Topics: travel restrictions, immigration, refugee admissions, national security, religious discrimination

Summary

Background

These cases arise from Executive Order No. 13780, which suspended entry for nationals of six named countries for 90 days and paused certain refugee admissions. Individuals, a state, and advocacy groups sued and lower courts entered nationwide preliminary injunctions blocking key provisions of the order. The Fourth and Ninth Circuits largely upheld those injunctions, and the Government asked this Court to review and to stay the injunctions while the case proceeds.

Reasoning

The Court granted review and weighed whether to stay the preliminary injunctions while litigation continues. It balanced the hardships faced by U.S. people and entities who have close ties to particular foreign nationals against the Government’s interest in national security.
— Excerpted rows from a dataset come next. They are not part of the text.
Relaxed structures: Cd3ZnS4

One point defect at a time was put into Cd3ZnS4: S vacancy (next to 2 Cd and 2 Zn); Zn-on-Cd antisite (site 1 of 2); Zn interstitial. The perfect cell has 32 atoms. Its lattice was held, and the atoms relaxed.

Cd3ZnS4 (Amm2), relaxed in HSE06:
{"group": "Amm2", "cell": {"a": 4.071, "b": 8.166, "c": 11.567}, "sites": [["Cd", "2b", 0.5, 0, 0.9987], ["Cd", "4d", 0, 0.2476, 0.75], ["S", "2a", 0, 0, 0.1254], ["S", "2a", 0, 0, 0.6136], ["S", "4e", 0.5, 0.2379, 0.3813], ["Zn", "2b", 0.5, 0, 0.4998]]}

A neutral S vacancy (next to 2 Cd and 2 Zn) in Cd3ZnS4 (Amm2), 32-atom cell, relaxed in HSE06:
{"group": "Imm2", "cell": {"a": 8.166, "b": 16.284, "c": 11.567}, "sites": [["Cd", "4c", 0.1799, 0, 0.2673], ["Cd", "4c", 0.2479, 0, 0.7485], ["Cd", "4d", 0, 0.1253, 0.0043], ["Cd", "4d", 0, 0.3798, 0.9831], ["Cd", "8e", 0.2471, 0.2479, 0.2471], ["S", "2a", 0, 0, 0.8744], ["S", "2b", 0, 0.5, 0.3819], ["S", "2b", 0, 0.5, 0.8526], ["S", "4d", 0, 0.2475, 0.8711], ["S", "4d", 0, 0.2583, 0.3848], ["S", "8e", 0.2396, 0.3783, 0.6217], ["S", "8e", 0.2425, 0.1251, 0.6136], ["Zn", "4d", 0, 0.1549, 0.5211], ["Zn", "4d", 0, 0.3823, 0.5071]]}

A neutral S vacancy (next to 2 Cd and 2 Zn) in Cd3ZnS4 (Amm2), 32-atom cell, relaxed in PBEsol:
{"group": "Imm2", "cell": {"a": 8.077, "b": 16.09, "c": 11.443}, "sites": [["Cd", "4c", 0.1787, 0, 0.2703], ["Cd", "4c", 0.2484, 0, 0.7485], ["Cd", "4d", 0, 0.1251, 0.0061], ["Cd", "4d", 0, 0.38, 0.982], ["Cd", "8e", 0.2469, 0.2486, 0.2463], ["S", "2a", 0, 0, 0.8749], ["S", "2b", 0, 0.5, 0.3829], ["S", "2b", 0, 0.5, 0.8495], ["S", "4d", 0, 0.2467, 0.8711], ["S", "4d", 0, 0.2594, 0.3849], ["S", "8e", 0.2388, 0.3794, 0.6232], ["S", "8e", 0.2426, 0.1247, 0.6121], ["Zn", "4d", 0, 0.1541, 0.519], ["Zn", "4d", 0, 0.3822, 0.5076]]}

A neutral S vacancy (next to 2 Cd and 2 Zn) in Cd3ZnS4 (Amm2), 32-atom cell, relaxed in r2SCAN:
{"group": "Imm2", "cell": {"a": 8.147, "b": 16.219, "c": 11.546}, "sites": [["Cd", "4c", 0.1779, 0, 0.2699], ["Cd", "4c", 0.2484, 0, 0.7483], ["Cd", "4d", 0, 0.125, 0.0055], ["Cd", "4d", 0, 0.3799, 0.9821], ["Cd", "8e", 0.2466, 0.2481, 0.2466], ["S", "2a", 0, 0, 0.8743], ["S", "2b", 0, 0.5, 0.3829], ["S", "2b", 0, 0.5, 0.8505], ["S", "4d", 0, 0.2468, 0.8709], ["S", "4d", 0, 0.2592, 0.3857], ["S", "8e", 0.2384, 0.3791, 0.6221], ["S", "8e", 0.2417, 0.125, 0.612], ["Zn", "4d", 0, 0.1556, 0.5208], ["Zn", "4d", 0, 0.3826, 0.5077]]}

A neutral Zn-on-Cd antisite (site 1 of 2) in Cd3ZnS4 (Amm2), 32-atom cell, relaxed in HSE06:
32
Lattice="0 -8.1658 0 8.1419 -4.0829 5.7835 -8.1419 4.0829 5.7835" pbc="T T T"
S 0 -4.191 1.416
S 0 -8.066 1.548
Cd -4.074 -6.106 2.896
Zn 0 -6.129 2.89
Cd 4.074 -6.106 2.896
Cd 0 -2.066 2.878
S -1.928 -6.218 4.3
S 1.928 -6.218 4.3
S 6.114 -10.111 4.425
S -6.114 -1.945 4.425
S -2.041 -1.94 4.391
S 2.041 -1.94 4.391
S 6.11 -6.22 4.455
S -6.11 1.946 4.455
Zn 2.009 -8.146 5.738
Cd -2.011 -4.104 5.72
Cd 2.011 -4.104 5.72
Zn -2.009 0.02 5.738
Zn 6.116 -8.186 5.823
Cd -6.124 -4.067 5.819
Cd 6.124 -4.067 5.819
Zn -6.116 -0.02 5.823
S 0 -8.162 7.093
S 4.041 -8.16 7.085
S -4.041 0.006 7.085
S -4.035 -4.083 7.219
S 0 -4.076 7.23
S 4.035 -4.083 7.219
Cd 0 -6.137 8.675
Cd 4.053 -6.141 8.671
Cd 0 -2.02 8.69
Cd -4.053 2.025 8.671

A neutral Zn-on-Cd antisite (site 1 of 2) in Cd3ZnS4 (Amm2), 32-atom cell, relaxed in PBEsol:
32
Lattice="0 -8.0767 0 8.0452 -4.0384 5.7217 -8.0452 4.0384 5.7217" pbc="T T T"
S 0 -4.154 1.4
S 0 -7.974 1.539
Cd 0 -2.05 2.843
Zn 0 -6.059 2.859
Cd -4.03 -6.033 2.868
Cd 4.03 -6.033 2.868
S -1.9 -6.156 4.251
S 1.9 -6.156 4.251
S -2.017 -1.911 4.348
S 2.017 -1.911 4.348
S 6.042 -9.995 4.384
S 6.039 -6.16 4.416
S -6.042 -1.918 4.384
S -6.039 1.917 4.416
Cd -1.986 -4.061 5.65
Cd 1.986 -4.061 5.65
Zn 1.985 -8.053 5.676
Zn -1.985 0.024 5.676
Zn 6.046 -8.099 5.768
Cd -6.053 -4.023 5.756
Cd 6.053 -4.023 5.756
Zn -6.046 -0.022 5.768
S 0 -8.072 7.006
S 3.991 -8.071 7
S -3.991 0.005 7
S -3.984 -4.037 7.143
S 3.984 -4.037 7.143
S 0 -4.03 7.154
Cd 0 -6.076 8.581
Cd 4.004 -6.08 8.577
Cd 0 -1.991 8.597
Cd -4.004 1.997 8.577

A neutral Zn-on-Cd antisite (site 1 of 2) in Cd3ZnS4 (Amm2), 32-atom cell, relaxed in r2SCAN:
32
Lattice="0 -8.1465 0 8.1096 -4.0733 5.773 -8.1096 4.0733 5.773" pbc="T T T"
S 0 -4.194 1.414
S 0 -8.04 1.555
Cd -4.063 -6.087 2.893
Zn 0 -6.116 2.885
Cd 4.063 -6.087 2.893
Cd 0 -2.067 2.867
S -1.912 -6.212 4.289
S 1.912 -6.212 4.289
S 6.091 -10.078 4.426
S -6.091 -1.932 4.426
S -2.033 -1.924 4.388
S 2.033 -1.924 4.388
S 6.088 -6.216 4.461
S -6.088 1.931 4.461
Zn 1.999 -8.123 5.723
Cd -2.001 -4.096 5.698
Cd 2.001 -4.096 5.698
Zn -1.999 0.023 5.723
Zn 6.094 -8.171 5.819
Cd -6.101 -4.057 5.81
Cd 6.101 -4.057 5.81
Zn -6.094 -0.024 5.819
S 0 -8.141 7.066
S 4.021 -8.14 7.059
S -4.021 0.006 7.059
S -4.014 -4.072 7.207
S 0 -4.064 7.218
S 4.014 -4.072 7.207
Cd 0 -6.126 8.658
Cd 4.035 -6.131 8.654
Cd 0 -2.009 8.674
Cd -4.035 2.016 8.654

A neutral Zn interstitial in Cd3ZnS4 (Amm2), 32-atom cell, relaxed in HSE06:
{"group": "Imm2", "cell": {"a": 8.166, "b": 16.284, "c": 11.567}, "sites": [["Cd", "2a", 0, 0, 0.0024], ["Cd", "2b", 0, 0.5, 0.9993], ["Cd", "4d", 0, 0.2516, 0.0013], ["Cd", "8e", 0.2488, 0.3756, 0.252], ["Cd", "8e", 0.2495, 0.1266, 0.2471], ["S", "4c", 0.2259, 0, 0.6094], ["S", "4c", 0.2384, 0.5, 0.6192], ["S", "4d", 0, 0.1251, 0.8767], ["S", "4d", 0, 0.1253, 0.3791], ["S", "4d", 0, 0.3663, 0.3981], ["S", "4d", 0, 0.3751, 0.8727], ["S", "8e", 0.2398, 0.2469, 0.62], ["Zn", "2a", 0, 0, 0.4845], ["Zn", "2b", 0, 0.5, 0.2558], ["Zn", "2b", 0, 0.5, 0.5051], ["Zn", "4d", 0, 0.242, 0.505]]}

A neutral Zn interstitial in Cd3ZnS4 (Amm2), 32-atom cell, relaxed in PBEsol:
{"group": "Imm2", "cell": {"a": 8.077, "b": 16.09, "c": 11.443}, "sites": [["Cd", "2a", 0, 0, 0.0032], ["Cd", "2b", 0, 0.5, 0.0015], ["Cd", "4d", 0, 0.2515, 0.0015], ["Cd", "8e", 0.2468, 0.3762, 0.2527], ["Cd", "8e", 0.2498, 0.1265, 0.2466], ["S", "4c", 0.2246, 0, 0.6096], ["S", "4c", 0.2367, 0.5, 0.6181], ["S", "4d", 0, 0.1251, 0.8764], ["S", "4d", 0, 0.1252, 0.3792], ["S", "4d", 0, 0.3659, 0.3991], ["S", "4d", 0, 0.3755, 0.873], ["S", "8e", 0.2391, 0.2465, 0.6198], ["Zn", "2a", 0, 0, 0.4832], ["Zn", "2b", 0, 0.5, 0.2555], ["Zn", "2b", 0, 0.5, 0.5019], ["Zn", "4d", 0, 0.2411, 0.5054]]}

A neutral Zn interstitial in Cd3ZnS4 (Amm2), 32-atom cell, relaxed in r2SCAN:
{"group": "Imm2", "cell": {"a": 8.147, "b": 16.219, "c": 11.546}, "sites": [["Cd", "2a", 0, 0, 0.0031], ["Cd", "2b", 0, 0.5, 0.0013], ["Cd", "4d", 0, 0.2514, 0.0013], ["Cd", "8e", 0.247, 0.3766, 0.2522], ["Cd", "8e", 0.2496, 0.1268, 0.2469], ["S", "4c", 0.2238, 0, 0.6081], ["S", "4c", 0.237, 0.5, 0.6185], ["S", "4d", 0, 0.1249, 0.876], ["S", "4d", 0, 0.1255, 0.3796], ["S", "4d", 0, 0.3662, 0.3998], ["S", "4d", 0, 0.3753, 0.8728], ["S", "8e", 0.2389, 0.2464, 0.6195], ["Zn", "2a", 0, 0, 0.4831], ["Zn", "2b", 0, 0.5, 0.2564], ["Zn", "2b", 0, 0.5, 0.5044], ["Zn", "4d", 0, 0.2415, 0.5056]]}

Relaxed structures: P63/mmc Mg(0001) on P42/mnm Ti2N(210)

8 cells of Mg(0001) on 2 of Ti2N(210), with [11-20] along [001]; the film is strained by +1.4% and −3.8% in the plane and +0.6% along its normal. The learned potential PET-MAD placed the film on the substrate, for up to three pairs of terminations. DFT then relaxed up to 6 Å on each side of the interface, with the rest of the substrate held and the rest of the film rigid, and the same atoms of each slab alone.

The interface (Mg40N24Ti48), relaxed in r2SCAN+rVV10:
112
Lattice="6.0471 0 0 0 11.031 0 0 0 38.4" pbc="T T F"
N 1.512 3.309 6.973
N 4.535 3.309 6.973
Ti 1.512 1.462 7.459
Ti 4.536 1.462 7.459
Ti 0.002 7.246 7.502
Ti 3.026 7.246 7.502
N 3.023 0.145 7.567
N 6.046 0.145 7.567
Ti 0 4.208 7.697
Ti 3.023 4.208 7.697
Ti 1.512 9.789 8.049
Ti 4.535 9.789 8.049
N 1.513 7.786 8.688
N 4.537 7.786 8.688
Ti 1.512 5.871 9.549
Ti 4.536 5.871 9.549
Ti 0 0.576 9.67
Ti 3.024 0.576 9.67
N 0 4.44 9.789
N 3.024 4.44 9.789
Ti 0 8.296 10.044
Ti 3.024 8.296 10.044
Ti 1.511 3.054 10.187
Ti 4.534 3.054 10.187
N 1.512 1.106 10.973
N 4.536 1.106 10.973
Ti 1.512 10.184 11.656
Ti 4.536 10.184 11.656
Ti 3.023 5.006 11.807
Ti 6.046 5.006 11.807
N 0 8.825 12.032
N 3.024 8.825 12.032
Ti 0 1.552 12.275
Ti 3.024 1.552 12.275
Ti 1.512 7.479 12.481
Ti 4.535 7.479 12.481
N 1.512 5.516 13.135
N 4.535 5.516 13.135
Ti 1.512 3.552 13.79
Ti 4.535 3.552 13.79
Ti 0 9.421 14.029
Ti 3.024 9.421 14.029
N 0 2.2 14.247
N 3.024 2.2 14.247
Ti 0 6.003 14.461
Ti 3.023 6.003 14.461
Ti 1.512 0.829 14.624
Ti 4.536 0.829 14.624
N 1.512 9.902 15.342
N 4.535 9.902 15.342
Ti 1.511 7.946 16.121
Ti 4.534 7.947 16.121
Ti 0.003 2.721 16.261
Ti 3.026 2.721 16.261
N 3.023 6.577 16.443
N 6.046 6.577 16.443
Ti 0 10.442 16.634
Ti 3.023 10.442 16.634
Ti 1.512 5.176 16.767
Ti 4.536 5.176 16.767
N 1.517 3.237 17.603
N 4.54 3.237 17.603
Ti 1.515 1.248 18.354
Ti 4.538 1.248 18.354
Ti 3.016 6.948 18.453
Ti 6.039 6.948 18.453
N 3.022 10.85 18.684
N 6.046 10.85 18.684
Ti 0.007 3.837 18.824
Ti 3.031 3.837 18.824
Ti 1.51 9.49 18.887
Ti 4.534 9.49 18.887
Mg 2.997 0.105 20.869
Mg 6.021 0.105 20.869
Mg 1.55 5.582 20.86
Mg 4.573 5.582 20.86
Mg 1.468 2.663 21.165
Mg 4.492 2.663 21.165
Mg 0.077 8.193 21.153
Mg 3.1 8.193 21.153
Mg 0.588 4.21 23.613
Mg 3.612 4.21 23.613
Mg 1.056 9.727 23.593
Mg 4.08 9.727 23.593
Mg 2.445 1.418 23.709
Mg 5.469 1.418 23.709
Mg 2.24 6.922 23.71
Mg 5.264 6.922 23.71
Mg 0.837 2.445 26.272
Mg 3.861 2.445 26.272
Mg 2.349 5.202 26.272
Mg 5.372 5.202 26.272
Mg 0.837 7.96 26.272
Mg 3.861 7.96 26.272
Mg 2.349 10.718 26.272
Mg 5.372 10.718 26.272
Mg 2.349 1.46 28.879
Mg 5.372 1.46 28.879
Mg 0.837 4.218 28.879
Mg 3.86 4.218 28.879
Mg 2.349 6.975 28.879
Mg 5.372 6.975 28.879
Mg 0.837 9.733 28.879
Mg 3.86 9.733 28.879
Mg 0.837 2.445 31.509
Mg 3.861 2.445 31.509
Mg 2.349 5.203 31.509
Mg 5.372 5.203 31.509
Mg 0.837 7.96 31.509
Mg 3.861 7.96 31.509
Mg 2.349 10.718 31.509
Mg 5.372 10.718 31.509

The strained slab of P63/mmc Mg(0001) alone (Mg40), relaxed in r2SCAN+rVV10:
40
Lattice="6.0471 0 0 0 11.031 0 0 0 24" pbc="T T F"
Mg 0.798 2.466 6.771
Mg 3.821 2.465 6.769
Mg 2.311 5.222 6.774
Mg 5.333 5.223 6.766
Mg 0.798 7.982 6.773
Mg 3.823 7.98 6.766
Mg 2.308 10.738 6.773
Mg 5.333 10.737 6.769
Mg 2.316 1.47 9.4
Mg 5.339 1.469 9.394
Mg 0.803 4.227 9.399
Mg 3.827 4.228 9.398
Mg 2.312 6.986 9.396
Mg 5.335 6.983 9.397
Mg 0.797 9.743 9.402
Mg 3.824 9.742 9.396
Mg 0.802 2.464 11.998
Mg 3.826 2.464 11.998
Mg 2.314 5.222 11.998
Mg 5.338 5.222 11.998
Mg 0.802 7.979 11.998
Mg 3.826 7.979 11.998
Mg 2.314 10.737 11.998
Mg 5.338 10.737 11.998
Mg 2.314 1.479 14.605
Mg 5.338 1.479 14.605
Mg 0.802 4.237 14.605
Mg 3.826 4.237 14.605
Mg 2.314 6.994 14.605
Mg 5.338 6.994 14.605
Mg 0.802 9.752 14.605
Mg 3.826 9.752 14.605
Mg 0.802 2.464 17.234
Mg 3.826 2.464 17.234
Mg 2.314 5.222 17.234
Mg 5.338 5.222 17.234
Mg 0.802 7.979 17.234
Mg 3.826 7.979 17.234
Mg 2.314 10.737 17.234
Mg 5.338 10.737 17.234

The interface (Mg40N24Ti48), relaxed in r2SCAN+rVV10:
112
Lattice="6.0471 0 0 0 11.031 0 0 0 38.4" pbc="T T F"
Ti 0.002 2.795 7.252
Ti 3.026 2.795 7.252
N 3.02 6.832 7.327
N 6.044 6.832 7.327
Ti 1.512 8.176 7.262
Ti 4.536 8.176 7.262
Ti 3.023 10.81 7.561
Ti 6.046 10.81 7.561
Ti 1.51 5.409 7.791
Ti 4.534 5.409 7.791
N 1.513 3.372 8.427
N 4.536 3.372 8.427
Ti 1.513 1.441 9.291
Ti 4.536 1.441 9.291
Ti 3.022 7.179 9.437
Ti 6.046 7.179 9.437
N 0 0.028 9.597
N 3.024 0.028 9.597
Ti -0.001 3.896 9.784
Ti 3.023 3.896 9.784
Ti 1.512 9.665 9.893
Ti 4.536 9.665 9.893
N 1.512 7.725 10.732
N 4.536 7.725 10.732
Ti 1.511 5.768 11.413
Ti 4.535 5.768 11.413
Ti 0 0.595 11.578
Ti 3.023 0.595 11.578
N 3.023 4.404 11.794
N 6.046 4.404 11.794
Ti 0 8.17 12.034
Ti 3.024 8.17 12.034
Ti 1.512 3.066 12.239
Ti 4.535 3.066 12.239
N 1.512 1.103 12.893
N 4.535 1.103 12.893
Ti 1.512 10.171 13.548
Ti 4.535 10.171 13.548
Ti 0 5.067 13.754
Ti 3.024 5.067 13.754
N 0 8.829 14.003
N 3.024 8.829 14.003
Ti 0 1.589 14.215
Ti 3.023 1.589 14.215
Ti 1.512 7.468 14.402
Ti 4.536 7.468 14.402
N 1.512 5.51 15.092
N 4.536 5.51 15.092
Ti 1.51 3.55 15.811
Ti 4.533 3.55 15.811
Ti 0.003 9.395 15.993
Ti 3.026 9.395 15.993
N 3.022 2.202 16.21
N 6.045 2.202 16.21
Ti 0.002 6.023 16.399
Ti 3.025 6.023 16.399
Ti 1.511 0.801 16.512
Ti 4.534 0.801 16.512
N 1.518 9.901 17.339
N 4.541 9.901 17.339
Ti 1.518 7.911 18.072
Ti 4.541 7.911 18.072
Ti 3.015 2.572 18.284
Ti 6.038 2.572 18.284
N 0.002 6.532 18.44
N 3.026 6.532 18.44
Ti 0.007 10.499 18.552
Ti 3.031 10.499 18.552
Ti 1.511 5.179 18.692
Ti 4.534 5.179 18.692
N 1.499 3.249 19.431
N 4.523 3.249 19.431
Mg 1.495 1.246 20.507
Mg 4.519 1.246 20.507
Mg 0.024 6.839 20.634
Mg 3.048 6.839 20.634
Mg 3.008 3.833 20.899
Mg 6.031 3.833 20.899
Mg 1.544 9.38 20.901
Mg 4.567 9.38 20.901
Mg 0.457 10.811 23.324
Mg 3.481 10.811 23.324
Mg 2.114 2.502 23.427
Mg 5.137 2.503 23.427
Mg 0.875 5.285 23.36
Mg 3.899 5.285 23.36
Mg 2.266 8 23.442
Mg 5.289 8 23.442
Mg 0.662 1.468 25.997
Mg 3.685 1.468 25.997
Mg 2.174 4.226 25.997
Mg 5.197 4.226 25.997
Mg 0.662 6.983 25.997
Mg 3.685 6.983 25.997
Mg 2.174 9.741 25.997
Mg 5.197 9.741 25.997
Mg 2.174 2.453 28.604
Mg 5.197 2.453 28.604
Mg 0.662 5.21 28.604
Mg 3.685 5.21 28.604
Mg 2.174 7.968 28.604
Mg 5.197 7.968 28.604
Mg 0.662 10.726 28.604
Mg 3.685 10.726 28.604
Mg 0.662 1.468 31.234
Mg 3.685 1.468 31.234
Mg 2.174 4.225 31.234
Mg 5.197 4.225 31.234
Mg 0.662 6.983 31.234
Mg 3.685 6.983 31.234
Mg 2.174 9.741 31.234
Mg 5.197 9.741 31.234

The Court concluded that the lower courts’ injunctions should be narrowed: the order may be enforced against foreign nationals who lack a credible, bona fide relationship with a person or entity in the United States, while the injunctions remain in place for those who can credibly claim close family ties, students admitted to schools, workers with job offers, or other formal documented relationships.

Real world impact

Practically, this means many foreign nationals with no U.S. connection are now subject to the travel pause and some refugee limits, but people with close, documented U.S. ties are protected from exclusion for now. The decision is an interim one: the Court set the case for merits briefing and will decide the underlying legal disputes later. The narrowing is intended to let the Executive complete its internal reviews during the 90-day period.

Dissents or concurrances

Justice Thomas, joined by Justices Alito and Gorsuch, would have stayed the injunctions in full and criticized the Court’s partial compromise as likely to cause more litigation and practical difficulties.